** Opening SOURCE DOCUMENT block **

THE NAPA SENTINEL
FRIDAY APRIL 17, 1992

By Harry Martin
Ninth in a Series

If the United States government declares that all POWs and MIAs
are dead--dead from World War One, dead from World War Two, dead
from Korea, and dead from Vietnam - what proof have they offered
to the American public?  Can they name when, where and how each
one died?  No, they cannot.  The United States has made a
bookkeeping entry - crossing off names.

The government has ignored tons of evidence - reports from its
own intelligence organizations, internal documents from their own
officials, thousands of first and second hand sightings.

On March 9, 1988 Central Intelligence Agency memorandum was
issued from Col. Joseph A. Schlatter, U. S. Army Chief, Special
Office for Prisoners of War and Missing in Action.  The subject
of his memo was Alleged Sightings of American POWs in North Korea
from 1975 to 1982. The letter, which has many blacked out
portions, states, "In response to your request, (blacked out),
three separate reports of such sightings, which are attached:

    The first report, dated April 1989, indicates that (blacked
out) sighted two Americans in August 1986 (blacked out) on
outskirts of P'youngyang.  (Blacked out) about 10 military pilots
captured in North Vietnam were brought to North Korea.

    The second report, dated April 1980 apparently describes the
same incident (blacked out).

    In the third report, dated March 1988, (blacked out)
indicated sighting as many as 11 Caucasians, possibly American
prisoners from the Korean War, in the fall of 1979 on a
collective farm north of P'youngyang."

These reports are numerous.  Some are old - but let's look at one
secret report that only surfaced on Monday.  It is a military
intelligence report that cites approximately 170 POWs - a few of
them have been actually named: Navy Lieutenant Larry James
Stevens at Bak Sam, Jim Dooley at Yen Vai Camp, Charles Scharf at
Ban Puoi Crossing.  A top secret military communication dated
April 10 also states, "American Embassy received validation of
visual ID USN Lt. Larry James Stevens MIA 02/14/69."  That secret
document also states, "Private Sector Project may have
established direct contact with USAF Lt. Col Charles Stoddard
Rowley."

In the case of Lt. Larry James Stevens - a photograph alleged to
be taken of him was debunked by the U.S. Government as being a
fake.  Yet official U.S. military cables indicate that a U. S.
Embassy has verified his location not once, but twice. The United
States Senate Select team on POW/MIA has already arrived in
Vietnam.  A privately financed force has also arrived in Hanoi -
without their leaders.  The U.S. Government is concerned about
this privately financed force.  Top secret military intelligence
reports state that private sector is obtaining intelligence
directly from Laos and Nakhon Ratachasima.  The government has
sent out a dispatch requesting intervention with the private
sector missions.  In one part of the document it states,
"American Embassy unable to penetrate operational net(work)
suspected to be operational in Northern California.  To
preclude anticipated mission, recommend interdiction."

** Closing SOURCE DOCUMENT block **

:: PROBLEM DESCRIPTION ::
What does the Napa Sentinel article on POWs and MIAs say on these points?
(a) What was the subject of Col. Joseph A. Schlatter's memo?
(b) At which camp does the military intelligence report place Jim Dooley?
(c) In which city has the privately financed force arrived?

** Opening RAW DATA block **

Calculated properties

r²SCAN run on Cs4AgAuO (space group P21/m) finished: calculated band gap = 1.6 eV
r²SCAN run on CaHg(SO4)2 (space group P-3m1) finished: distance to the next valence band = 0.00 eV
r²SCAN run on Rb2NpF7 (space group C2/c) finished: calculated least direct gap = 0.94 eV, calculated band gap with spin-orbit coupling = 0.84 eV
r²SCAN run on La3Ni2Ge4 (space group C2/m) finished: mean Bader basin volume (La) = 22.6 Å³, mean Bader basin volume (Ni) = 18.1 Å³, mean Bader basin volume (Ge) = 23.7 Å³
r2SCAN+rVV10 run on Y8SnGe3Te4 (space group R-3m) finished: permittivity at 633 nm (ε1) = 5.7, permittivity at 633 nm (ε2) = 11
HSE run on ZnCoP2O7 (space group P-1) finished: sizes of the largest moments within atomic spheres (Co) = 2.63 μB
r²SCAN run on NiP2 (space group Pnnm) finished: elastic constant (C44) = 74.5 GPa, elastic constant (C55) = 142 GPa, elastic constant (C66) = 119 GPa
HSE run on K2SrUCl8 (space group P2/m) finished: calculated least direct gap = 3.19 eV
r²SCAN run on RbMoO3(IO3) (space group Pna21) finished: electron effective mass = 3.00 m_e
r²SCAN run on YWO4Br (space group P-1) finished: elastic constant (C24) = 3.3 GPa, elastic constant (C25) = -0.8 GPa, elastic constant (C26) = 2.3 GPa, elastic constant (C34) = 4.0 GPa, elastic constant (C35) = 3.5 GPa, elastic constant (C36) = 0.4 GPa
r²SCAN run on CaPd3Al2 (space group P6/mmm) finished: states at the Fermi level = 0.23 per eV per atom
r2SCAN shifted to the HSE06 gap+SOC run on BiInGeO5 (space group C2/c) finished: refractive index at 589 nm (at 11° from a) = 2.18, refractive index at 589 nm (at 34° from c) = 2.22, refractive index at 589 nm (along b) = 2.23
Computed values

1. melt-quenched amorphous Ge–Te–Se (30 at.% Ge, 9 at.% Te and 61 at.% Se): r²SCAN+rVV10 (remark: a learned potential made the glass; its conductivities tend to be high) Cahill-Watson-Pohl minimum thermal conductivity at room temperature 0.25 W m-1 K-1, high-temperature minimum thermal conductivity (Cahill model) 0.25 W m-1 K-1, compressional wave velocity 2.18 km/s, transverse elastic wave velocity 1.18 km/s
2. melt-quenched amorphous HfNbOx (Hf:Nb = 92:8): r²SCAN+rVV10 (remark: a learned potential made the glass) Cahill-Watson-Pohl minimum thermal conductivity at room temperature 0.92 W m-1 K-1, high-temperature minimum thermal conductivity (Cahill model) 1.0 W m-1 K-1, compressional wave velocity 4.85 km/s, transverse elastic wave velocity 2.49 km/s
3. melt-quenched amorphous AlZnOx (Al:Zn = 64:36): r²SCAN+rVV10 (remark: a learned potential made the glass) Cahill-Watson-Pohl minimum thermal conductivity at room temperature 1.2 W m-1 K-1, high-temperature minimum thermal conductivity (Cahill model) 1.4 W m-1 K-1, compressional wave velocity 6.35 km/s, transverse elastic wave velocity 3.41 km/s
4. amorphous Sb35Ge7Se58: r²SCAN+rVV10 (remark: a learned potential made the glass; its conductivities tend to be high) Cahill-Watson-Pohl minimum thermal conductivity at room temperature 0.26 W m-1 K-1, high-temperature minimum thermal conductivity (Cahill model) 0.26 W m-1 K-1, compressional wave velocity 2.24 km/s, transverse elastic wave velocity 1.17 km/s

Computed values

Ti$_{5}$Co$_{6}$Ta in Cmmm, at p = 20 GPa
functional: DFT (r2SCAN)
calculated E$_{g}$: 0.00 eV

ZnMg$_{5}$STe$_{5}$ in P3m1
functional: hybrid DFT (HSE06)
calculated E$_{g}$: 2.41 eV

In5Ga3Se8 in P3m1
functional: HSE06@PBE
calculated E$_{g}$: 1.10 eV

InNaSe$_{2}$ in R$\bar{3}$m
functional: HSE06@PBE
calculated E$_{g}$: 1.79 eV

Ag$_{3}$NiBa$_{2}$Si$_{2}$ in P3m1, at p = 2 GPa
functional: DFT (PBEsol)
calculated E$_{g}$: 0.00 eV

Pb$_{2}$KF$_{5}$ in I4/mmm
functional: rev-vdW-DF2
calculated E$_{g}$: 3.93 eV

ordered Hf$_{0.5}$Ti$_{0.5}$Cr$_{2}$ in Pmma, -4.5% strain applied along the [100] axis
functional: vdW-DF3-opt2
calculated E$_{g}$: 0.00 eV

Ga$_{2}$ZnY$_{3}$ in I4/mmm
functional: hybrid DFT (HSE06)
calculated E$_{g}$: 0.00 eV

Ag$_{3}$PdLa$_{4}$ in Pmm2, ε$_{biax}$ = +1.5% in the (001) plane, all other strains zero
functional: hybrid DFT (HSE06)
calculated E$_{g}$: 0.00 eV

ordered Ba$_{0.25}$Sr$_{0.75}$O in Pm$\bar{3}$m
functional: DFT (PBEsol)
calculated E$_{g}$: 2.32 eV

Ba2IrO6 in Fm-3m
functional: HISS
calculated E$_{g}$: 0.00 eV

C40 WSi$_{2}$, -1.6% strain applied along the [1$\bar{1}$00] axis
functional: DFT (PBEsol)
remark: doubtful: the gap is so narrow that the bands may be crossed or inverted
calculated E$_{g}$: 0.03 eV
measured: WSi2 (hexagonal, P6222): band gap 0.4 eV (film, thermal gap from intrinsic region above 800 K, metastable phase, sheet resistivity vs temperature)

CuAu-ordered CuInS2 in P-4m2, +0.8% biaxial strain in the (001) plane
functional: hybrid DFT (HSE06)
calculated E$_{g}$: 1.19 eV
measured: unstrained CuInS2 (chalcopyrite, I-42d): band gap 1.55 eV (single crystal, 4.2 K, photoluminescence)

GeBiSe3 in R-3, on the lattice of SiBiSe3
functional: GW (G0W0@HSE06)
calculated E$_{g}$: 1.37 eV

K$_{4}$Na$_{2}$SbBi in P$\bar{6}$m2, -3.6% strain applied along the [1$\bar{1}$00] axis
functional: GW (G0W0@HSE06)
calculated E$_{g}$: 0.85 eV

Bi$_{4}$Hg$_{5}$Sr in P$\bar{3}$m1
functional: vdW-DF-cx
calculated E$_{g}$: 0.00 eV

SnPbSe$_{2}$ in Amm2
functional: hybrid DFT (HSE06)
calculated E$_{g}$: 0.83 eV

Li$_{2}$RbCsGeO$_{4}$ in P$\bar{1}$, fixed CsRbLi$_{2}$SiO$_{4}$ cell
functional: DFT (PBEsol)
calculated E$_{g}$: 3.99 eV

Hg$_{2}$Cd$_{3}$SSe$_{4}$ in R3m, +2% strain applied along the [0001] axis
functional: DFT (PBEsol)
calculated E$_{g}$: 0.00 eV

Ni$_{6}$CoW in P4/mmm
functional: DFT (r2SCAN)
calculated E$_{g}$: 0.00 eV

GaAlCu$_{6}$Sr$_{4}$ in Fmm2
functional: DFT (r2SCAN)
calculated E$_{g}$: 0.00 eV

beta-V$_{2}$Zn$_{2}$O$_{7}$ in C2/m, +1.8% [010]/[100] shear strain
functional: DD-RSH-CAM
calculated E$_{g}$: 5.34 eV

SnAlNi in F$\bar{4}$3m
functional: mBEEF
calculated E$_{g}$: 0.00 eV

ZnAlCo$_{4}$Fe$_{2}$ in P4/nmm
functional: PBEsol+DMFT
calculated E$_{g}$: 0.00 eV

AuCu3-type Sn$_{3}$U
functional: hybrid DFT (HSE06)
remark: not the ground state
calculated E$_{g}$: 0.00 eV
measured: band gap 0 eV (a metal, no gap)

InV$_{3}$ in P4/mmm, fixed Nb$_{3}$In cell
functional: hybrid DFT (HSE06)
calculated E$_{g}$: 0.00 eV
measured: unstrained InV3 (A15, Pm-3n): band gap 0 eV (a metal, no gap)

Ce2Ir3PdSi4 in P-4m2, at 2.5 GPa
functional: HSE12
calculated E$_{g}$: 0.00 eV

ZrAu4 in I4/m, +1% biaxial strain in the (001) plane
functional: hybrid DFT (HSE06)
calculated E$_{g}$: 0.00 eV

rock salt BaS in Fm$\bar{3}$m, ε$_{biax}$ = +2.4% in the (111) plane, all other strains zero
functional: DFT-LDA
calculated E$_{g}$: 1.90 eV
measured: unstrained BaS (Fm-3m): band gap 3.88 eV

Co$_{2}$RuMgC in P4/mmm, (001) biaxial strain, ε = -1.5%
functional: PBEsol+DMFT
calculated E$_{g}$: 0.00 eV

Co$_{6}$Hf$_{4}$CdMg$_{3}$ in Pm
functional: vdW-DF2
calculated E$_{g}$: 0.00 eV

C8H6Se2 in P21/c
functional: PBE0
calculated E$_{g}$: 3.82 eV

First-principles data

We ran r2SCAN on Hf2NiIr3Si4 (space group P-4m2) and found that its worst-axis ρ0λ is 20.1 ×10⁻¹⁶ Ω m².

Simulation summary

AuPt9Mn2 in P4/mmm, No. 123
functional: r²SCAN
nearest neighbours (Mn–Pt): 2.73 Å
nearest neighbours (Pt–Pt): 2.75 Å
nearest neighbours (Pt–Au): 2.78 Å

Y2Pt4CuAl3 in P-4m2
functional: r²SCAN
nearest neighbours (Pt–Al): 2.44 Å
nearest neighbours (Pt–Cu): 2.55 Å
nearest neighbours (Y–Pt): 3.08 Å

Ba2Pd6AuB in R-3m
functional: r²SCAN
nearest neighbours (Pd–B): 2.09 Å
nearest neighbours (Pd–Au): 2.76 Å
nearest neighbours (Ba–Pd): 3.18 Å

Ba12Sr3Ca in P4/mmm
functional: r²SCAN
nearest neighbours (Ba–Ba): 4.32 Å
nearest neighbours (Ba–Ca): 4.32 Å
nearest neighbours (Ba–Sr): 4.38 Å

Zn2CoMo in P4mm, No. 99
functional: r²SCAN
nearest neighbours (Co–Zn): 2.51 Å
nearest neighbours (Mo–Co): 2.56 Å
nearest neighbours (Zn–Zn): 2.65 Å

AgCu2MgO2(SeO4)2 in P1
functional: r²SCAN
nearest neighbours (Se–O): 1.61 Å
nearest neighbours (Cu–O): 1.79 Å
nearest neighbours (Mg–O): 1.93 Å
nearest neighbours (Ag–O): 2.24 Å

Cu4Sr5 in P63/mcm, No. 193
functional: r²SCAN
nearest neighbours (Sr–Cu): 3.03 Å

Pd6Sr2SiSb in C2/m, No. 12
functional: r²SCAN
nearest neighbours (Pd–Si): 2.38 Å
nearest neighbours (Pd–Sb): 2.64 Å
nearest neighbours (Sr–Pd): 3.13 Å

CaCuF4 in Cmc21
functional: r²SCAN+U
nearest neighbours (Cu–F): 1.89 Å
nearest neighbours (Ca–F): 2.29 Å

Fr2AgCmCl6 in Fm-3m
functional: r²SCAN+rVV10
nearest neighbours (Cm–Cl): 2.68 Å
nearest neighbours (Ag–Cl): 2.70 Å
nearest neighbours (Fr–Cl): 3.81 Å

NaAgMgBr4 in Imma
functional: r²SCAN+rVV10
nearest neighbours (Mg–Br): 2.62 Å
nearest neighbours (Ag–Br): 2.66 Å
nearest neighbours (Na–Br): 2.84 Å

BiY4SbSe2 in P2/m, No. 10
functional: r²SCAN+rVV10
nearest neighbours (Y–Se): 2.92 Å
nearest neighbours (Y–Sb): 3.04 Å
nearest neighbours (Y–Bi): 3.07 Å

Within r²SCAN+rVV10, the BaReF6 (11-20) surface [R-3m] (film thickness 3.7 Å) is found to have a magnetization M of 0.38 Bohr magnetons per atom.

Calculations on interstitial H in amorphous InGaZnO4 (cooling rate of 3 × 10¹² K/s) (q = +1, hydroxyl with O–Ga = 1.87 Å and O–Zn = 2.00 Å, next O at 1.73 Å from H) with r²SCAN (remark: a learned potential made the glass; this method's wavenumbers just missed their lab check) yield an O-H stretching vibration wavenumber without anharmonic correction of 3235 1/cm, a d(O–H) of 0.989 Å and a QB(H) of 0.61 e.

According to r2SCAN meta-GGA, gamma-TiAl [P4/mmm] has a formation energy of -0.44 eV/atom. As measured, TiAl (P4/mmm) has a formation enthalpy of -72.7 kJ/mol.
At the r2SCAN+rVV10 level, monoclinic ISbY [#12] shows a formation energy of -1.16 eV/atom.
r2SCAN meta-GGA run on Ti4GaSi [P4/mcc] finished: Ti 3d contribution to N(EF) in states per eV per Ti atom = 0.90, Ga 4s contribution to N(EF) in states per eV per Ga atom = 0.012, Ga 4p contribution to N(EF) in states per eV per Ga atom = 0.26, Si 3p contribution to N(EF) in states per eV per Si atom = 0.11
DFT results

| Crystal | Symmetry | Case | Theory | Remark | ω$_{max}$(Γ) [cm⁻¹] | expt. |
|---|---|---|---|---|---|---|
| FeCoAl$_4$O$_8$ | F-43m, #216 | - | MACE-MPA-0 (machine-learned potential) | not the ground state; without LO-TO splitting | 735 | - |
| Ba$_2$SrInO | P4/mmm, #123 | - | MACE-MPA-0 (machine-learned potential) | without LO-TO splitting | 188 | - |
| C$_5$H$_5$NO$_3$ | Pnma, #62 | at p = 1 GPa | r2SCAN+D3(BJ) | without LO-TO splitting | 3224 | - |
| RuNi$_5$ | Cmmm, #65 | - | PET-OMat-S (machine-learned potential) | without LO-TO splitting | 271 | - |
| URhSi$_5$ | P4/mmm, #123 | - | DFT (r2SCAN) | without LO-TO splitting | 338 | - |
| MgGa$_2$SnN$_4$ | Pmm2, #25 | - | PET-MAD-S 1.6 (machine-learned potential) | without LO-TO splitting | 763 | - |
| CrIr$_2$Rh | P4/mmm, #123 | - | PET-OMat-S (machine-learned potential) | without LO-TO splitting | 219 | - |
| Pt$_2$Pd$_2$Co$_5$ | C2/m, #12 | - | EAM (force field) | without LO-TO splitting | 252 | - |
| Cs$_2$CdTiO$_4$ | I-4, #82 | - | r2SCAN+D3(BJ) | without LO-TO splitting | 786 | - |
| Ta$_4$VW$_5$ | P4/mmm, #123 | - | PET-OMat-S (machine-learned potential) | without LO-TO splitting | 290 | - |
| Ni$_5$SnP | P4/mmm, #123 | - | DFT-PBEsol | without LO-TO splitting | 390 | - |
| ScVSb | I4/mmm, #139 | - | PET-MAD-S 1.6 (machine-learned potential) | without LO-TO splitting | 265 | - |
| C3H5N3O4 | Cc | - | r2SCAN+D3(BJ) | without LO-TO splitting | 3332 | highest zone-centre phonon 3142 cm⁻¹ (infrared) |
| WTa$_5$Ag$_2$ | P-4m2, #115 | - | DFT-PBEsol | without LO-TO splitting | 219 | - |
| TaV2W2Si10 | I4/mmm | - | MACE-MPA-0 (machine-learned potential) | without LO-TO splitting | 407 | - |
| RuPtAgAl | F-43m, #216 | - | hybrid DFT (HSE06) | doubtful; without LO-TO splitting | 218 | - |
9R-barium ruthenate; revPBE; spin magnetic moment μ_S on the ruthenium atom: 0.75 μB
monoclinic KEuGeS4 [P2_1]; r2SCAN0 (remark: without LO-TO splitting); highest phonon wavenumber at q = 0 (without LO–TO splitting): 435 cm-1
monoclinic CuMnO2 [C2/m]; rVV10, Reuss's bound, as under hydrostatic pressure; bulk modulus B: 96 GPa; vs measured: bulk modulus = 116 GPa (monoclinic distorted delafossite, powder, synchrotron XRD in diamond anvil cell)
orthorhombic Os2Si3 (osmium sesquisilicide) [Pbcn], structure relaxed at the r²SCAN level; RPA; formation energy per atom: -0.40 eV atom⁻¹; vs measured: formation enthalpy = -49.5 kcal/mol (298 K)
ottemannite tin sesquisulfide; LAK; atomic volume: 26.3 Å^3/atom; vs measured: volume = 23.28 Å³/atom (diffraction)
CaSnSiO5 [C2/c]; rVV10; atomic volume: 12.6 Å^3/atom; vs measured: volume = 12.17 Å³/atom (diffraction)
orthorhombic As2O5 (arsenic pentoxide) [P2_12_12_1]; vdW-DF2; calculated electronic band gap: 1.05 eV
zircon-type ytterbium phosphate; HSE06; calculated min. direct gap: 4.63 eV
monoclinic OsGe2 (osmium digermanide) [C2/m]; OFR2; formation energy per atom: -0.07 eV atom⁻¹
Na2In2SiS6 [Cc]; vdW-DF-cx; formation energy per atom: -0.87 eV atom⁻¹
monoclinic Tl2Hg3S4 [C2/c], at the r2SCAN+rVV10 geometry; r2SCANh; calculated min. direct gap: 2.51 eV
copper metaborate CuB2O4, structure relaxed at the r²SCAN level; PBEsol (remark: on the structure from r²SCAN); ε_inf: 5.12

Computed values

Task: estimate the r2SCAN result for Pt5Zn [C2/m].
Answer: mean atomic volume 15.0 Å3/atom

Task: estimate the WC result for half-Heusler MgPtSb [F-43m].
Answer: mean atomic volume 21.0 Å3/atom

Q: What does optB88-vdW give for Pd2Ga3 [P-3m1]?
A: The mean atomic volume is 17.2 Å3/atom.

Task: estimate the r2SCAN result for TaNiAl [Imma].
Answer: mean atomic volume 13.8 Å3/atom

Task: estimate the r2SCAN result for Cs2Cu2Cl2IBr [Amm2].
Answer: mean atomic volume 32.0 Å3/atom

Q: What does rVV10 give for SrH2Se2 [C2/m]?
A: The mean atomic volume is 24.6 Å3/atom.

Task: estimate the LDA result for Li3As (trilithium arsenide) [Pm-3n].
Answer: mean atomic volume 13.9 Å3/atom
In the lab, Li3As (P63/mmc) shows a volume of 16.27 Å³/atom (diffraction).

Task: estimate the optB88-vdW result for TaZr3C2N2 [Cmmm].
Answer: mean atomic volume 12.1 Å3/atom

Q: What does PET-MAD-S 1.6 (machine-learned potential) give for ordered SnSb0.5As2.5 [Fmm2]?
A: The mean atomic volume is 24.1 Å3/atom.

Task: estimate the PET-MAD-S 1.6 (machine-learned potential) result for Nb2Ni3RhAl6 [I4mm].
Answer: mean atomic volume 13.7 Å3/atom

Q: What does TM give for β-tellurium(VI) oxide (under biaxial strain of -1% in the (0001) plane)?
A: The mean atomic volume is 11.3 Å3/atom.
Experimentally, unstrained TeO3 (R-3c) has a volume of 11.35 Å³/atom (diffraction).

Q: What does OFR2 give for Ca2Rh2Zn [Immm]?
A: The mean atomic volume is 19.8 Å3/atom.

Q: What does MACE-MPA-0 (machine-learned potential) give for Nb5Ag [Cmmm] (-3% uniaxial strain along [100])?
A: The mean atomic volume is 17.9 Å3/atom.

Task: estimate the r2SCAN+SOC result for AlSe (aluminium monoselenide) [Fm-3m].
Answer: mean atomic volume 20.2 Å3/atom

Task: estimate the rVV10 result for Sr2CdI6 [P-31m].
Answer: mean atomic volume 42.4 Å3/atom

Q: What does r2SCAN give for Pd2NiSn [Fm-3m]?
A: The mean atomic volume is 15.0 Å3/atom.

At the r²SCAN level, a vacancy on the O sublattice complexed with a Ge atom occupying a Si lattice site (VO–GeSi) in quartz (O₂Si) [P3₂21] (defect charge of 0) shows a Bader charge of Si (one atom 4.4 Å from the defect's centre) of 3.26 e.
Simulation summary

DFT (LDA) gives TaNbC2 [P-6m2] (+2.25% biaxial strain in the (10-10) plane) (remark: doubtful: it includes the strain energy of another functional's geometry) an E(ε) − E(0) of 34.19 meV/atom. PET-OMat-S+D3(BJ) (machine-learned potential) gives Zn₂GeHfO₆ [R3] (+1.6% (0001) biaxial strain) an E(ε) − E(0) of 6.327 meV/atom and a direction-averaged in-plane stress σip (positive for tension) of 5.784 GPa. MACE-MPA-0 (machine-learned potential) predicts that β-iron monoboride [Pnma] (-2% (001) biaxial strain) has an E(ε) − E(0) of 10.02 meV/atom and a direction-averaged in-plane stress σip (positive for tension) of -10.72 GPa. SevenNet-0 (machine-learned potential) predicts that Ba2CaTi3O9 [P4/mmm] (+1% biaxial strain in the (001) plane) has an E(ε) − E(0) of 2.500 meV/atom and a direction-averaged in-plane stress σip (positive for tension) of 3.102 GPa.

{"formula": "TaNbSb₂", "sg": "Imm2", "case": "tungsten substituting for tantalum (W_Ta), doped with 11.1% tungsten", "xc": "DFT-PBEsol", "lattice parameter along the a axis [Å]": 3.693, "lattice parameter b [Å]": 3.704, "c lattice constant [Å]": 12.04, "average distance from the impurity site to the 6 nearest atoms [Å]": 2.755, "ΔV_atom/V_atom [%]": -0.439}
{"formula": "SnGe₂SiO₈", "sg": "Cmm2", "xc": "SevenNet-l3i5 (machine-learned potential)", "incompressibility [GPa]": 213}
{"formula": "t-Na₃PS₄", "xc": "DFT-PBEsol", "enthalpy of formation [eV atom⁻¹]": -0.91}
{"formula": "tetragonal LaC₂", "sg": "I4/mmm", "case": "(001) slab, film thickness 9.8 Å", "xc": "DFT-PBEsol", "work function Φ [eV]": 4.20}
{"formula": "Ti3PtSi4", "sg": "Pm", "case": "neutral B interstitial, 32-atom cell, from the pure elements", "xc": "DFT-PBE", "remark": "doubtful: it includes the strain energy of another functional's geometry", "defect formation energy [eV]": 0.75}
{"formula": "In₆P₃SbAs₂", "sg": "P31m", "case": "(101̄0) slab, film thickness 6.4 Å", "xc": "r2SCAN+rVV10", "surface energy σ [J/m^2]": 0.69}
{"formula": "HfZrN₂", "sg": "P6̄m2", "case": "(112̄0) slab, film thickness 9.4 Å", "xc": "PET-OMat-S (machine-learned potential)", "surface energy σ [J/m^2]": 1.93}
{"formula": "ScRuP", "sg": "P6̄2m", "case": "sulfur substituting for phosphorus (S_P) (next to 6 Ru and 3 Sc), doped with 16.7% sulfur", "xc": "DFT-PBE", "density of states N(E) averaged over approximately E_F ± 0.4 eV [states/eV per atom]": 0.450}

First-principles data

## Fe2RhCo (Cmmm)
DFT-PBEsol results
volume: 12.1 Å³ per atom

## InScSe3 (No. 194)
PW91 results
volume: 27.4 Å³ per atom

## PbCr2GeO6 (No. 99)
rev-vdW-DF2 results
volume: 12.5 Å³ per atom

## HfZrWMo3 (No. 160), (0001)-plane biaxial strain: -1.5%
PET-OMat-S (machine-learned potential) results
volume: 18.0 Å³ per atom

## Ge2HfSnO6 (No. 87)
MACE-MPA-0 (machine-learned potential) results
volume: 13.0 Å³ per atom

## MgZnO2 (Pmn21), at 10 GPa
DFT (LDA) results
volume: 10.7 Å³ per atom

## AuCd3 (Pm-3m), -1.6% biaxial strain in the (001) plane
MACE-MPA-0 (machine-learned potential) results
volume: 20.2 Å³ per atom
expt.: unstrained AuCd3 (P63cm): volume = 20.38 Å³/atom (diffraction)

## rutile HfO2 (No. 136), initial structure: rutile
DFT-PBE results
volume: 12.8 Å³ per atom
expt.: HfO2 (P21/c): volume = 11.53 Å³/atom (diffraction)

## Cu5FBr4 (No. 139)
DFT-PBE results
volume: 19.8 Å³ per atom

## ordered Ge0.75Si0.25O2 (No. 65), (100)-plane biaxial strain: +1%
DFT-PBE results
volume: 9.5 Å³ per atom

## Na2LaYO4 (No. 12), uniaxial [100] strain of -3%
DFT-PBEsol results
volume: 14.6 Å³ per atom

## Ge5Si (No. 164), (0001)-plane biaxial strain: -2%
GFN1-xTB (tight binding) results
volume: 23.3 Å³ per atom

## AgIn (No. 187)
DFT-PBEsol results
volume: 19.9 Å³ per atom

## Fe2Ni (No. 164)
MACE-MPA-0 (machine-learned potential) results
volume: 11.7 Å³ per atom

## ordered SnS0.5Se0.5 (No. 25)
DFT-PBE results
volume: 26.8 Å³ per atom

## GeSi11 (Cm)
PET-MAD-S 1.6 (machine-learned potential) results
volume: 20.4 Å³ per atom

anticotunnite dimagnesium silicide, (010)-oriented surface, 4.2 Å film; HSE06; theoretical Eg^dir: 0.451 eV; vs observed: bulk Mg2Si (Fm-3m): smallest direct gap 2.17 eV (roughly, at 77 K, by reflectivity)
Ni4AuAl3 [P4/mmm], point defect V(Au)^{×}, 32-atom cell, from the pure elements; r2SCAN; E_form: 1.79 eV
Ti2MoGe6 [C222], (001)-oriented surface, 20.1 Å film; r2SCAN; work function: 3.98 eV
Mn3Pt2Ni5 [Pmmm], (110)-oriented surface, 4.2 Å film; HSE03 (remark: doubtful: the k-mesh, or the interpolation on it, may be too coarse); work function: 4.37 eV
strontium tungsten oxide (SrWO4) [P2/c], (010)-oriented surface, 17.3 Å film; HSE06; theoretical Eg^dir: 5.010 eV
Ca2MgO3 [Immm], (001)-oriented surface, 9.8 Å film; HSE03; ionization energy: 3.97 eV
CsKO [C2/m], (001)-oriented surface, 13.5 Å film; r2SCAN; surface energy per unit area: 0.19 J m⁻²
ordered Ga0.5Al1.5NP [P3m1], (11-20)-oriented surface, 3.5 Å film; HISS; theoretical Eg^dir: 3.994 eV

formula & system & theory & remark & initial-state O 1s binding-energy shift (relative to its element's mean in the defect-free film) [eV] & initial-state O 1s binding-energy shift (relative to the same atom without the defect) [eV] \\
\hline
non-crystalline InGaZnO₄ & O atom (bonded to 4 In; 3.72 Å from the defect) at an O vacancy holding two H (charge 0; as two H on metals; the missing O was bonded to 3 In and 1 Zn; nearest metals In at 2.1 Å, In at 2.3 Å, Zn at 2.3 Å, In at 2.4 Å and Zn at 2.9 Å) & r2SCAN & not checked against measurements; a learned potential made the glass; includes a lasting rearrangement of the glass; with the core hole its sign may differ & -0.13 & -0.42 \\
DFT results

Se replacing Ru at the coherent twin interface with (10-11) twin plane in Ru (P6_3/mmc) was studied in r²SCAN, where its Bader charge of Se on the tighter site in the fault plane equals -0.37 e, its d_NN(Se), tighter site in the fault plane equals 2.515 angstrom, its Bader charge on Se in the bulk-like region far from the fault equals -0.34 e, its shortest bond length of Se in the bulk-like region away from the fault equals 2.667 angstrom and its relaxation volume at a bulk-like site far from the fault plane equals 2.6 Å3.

** Closing RAW DATA block **

:: ANSWER BOX ::
(a) Alleged Sightings of American POWs in North Korea from 1975 to 1982.
(b) Yen Vai Camp.
(c) Hanoi.